Forum .LRN Q&A: Response to Request for Comment: dotLRN Technology Governance

These people would be the gatekeepers. They would issue regular, public progress reports, just as the Mozilla owners do. They would respond to package enhancement requests and bug fix requests in public, just as the Mozilla owners do. And if they don't do a good job, the community could request that the TAB replaces them, just as the Mozilla governing body does.
I tried to manage the originally OpenACS 4 porting effort somewhat like this. Package owners who reported to me who then tried to maintain a status list (a job I did fairly lamely, miserably, poorly, incompetently - pick your adjective, Neophytos has offered to do it for 4.6 and I'm glad). By "reported to me" I don't mean in the managerial sense, I mean in the "if we weren't so lame we'd have set up some way for them to edit their own status but we didn't so Don tried to do it" sense. In general package porters were very good at reporting progress, I was the communications bottleneck.

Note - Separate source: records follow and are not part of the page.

Computed values

Calculations on β-AuSe (+1% uniaxial deformation along [001]) with HISS+SOC (remark: doubtful) yield a theoretical band gap of 0.44 eV. Experiment gives unstrained AuSe (β, C2/m) a band gap of 0.7 eV (bulk).
With PET-OMat-S (machine-learned potential), we obtain for CoMn (space group Pmma) a highest zone-centre vibration of the computed cell of 314.8 cm⁻¹.
Calculations on AsCu2PSi2Zr2 (space group P4mm) with DFT-PBEsol yield a lowest optical phonon at the zone centre (negative if imaginary) of 106.2 cm⁻¹, a resistivity from phonons at 300 K (in the basal plane) of 13.60 μΩ cm, a resistivity from phonons at 300 K (along c) of 36.08 μΩ cm, an electron-phonon coupling constant λ of 0.163 and an electrons' mean free path at 300 K of 19.20 nm.
With DFT-PBEsol, we obtain for As2CdP2SnSr4 (space group Pm) a hole mass (harmonic mean over directions) of 0.248 m_e.
With BLYP, we obtain for AlBiGaP (space group Pmm2) an energy of formation of -0.29 eV/atom.
With LAK, we obtain for zinc-blende InSb (space group F-43m) (+1% uniaxial strain along [110]) a volume of 37.8 Å³/atom. Measurements on unstrained InSb (F-43m) find a volume of 33.98 Å³/atom (diffraction).
Calculations on BeCaHSb (space group P3m1) with DFT-PBEsol (remark: without LO-TO splitting) yield a top optical phonon of 1492 cm-1.
Calculations on Co2IrNb (space group P4/mmm) ((110) in-plane biaxial strain of +1.6%) with HSEsol yield a density of states within about 0.2 eV of the Fermi level of 0.313 states/eV per atom, a mean Fermi velocity of 5.383 10⁵ m/s, an energy relative to the unstrained cell of 12.25 meV/atom and a mean in-plane stress, positive in tension of 9.715 GPa.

Now, on the new site, we might be able to give each package its own ETP page and let package admins scribble to their hearts delight, let others in their group scribble on it, etc.

There wasn't a real system of accountability in that effort, whatever accountability there was involved my e-mailing folks a note saying "hey, what's up with your package? You haven't told me in awhile?"

Big problem we've had is resource, i.e. getting people to own all the packages. Like every volunteer organization I've ever been involved in, we have a fairly high level of turnover. Folks get busy with other things, like jobs, family, school and can't volunteer at a sustained level forever.

But it is important that we find owners for packages if we're to move towards asynchronous releases, in other words where the calendar maintainers can issue new versions of that package to fix bugs or whatever rather than wait for the next release cycle or force folks to download from CVS.

The TAB/gatekeeper proposals here don't include a description of this sort of delegation, no. However if precedent on the OpenACS side is followed certainly CVS commit privs will be given to folks who are able to maintain and enhance packages. What's missing is the fleshing out of a plan to more formally assign responsibility for packages such as you suggest.

From my POV the only weakness in your plan is that it doesn't address the resource issue. Also any such plan needs to recognize that most of the actual package code resides in OpenACS (calendar, news, etc). But over all what you're talking about is a formalization of what I tried to do on a very informal basis during the porting effort.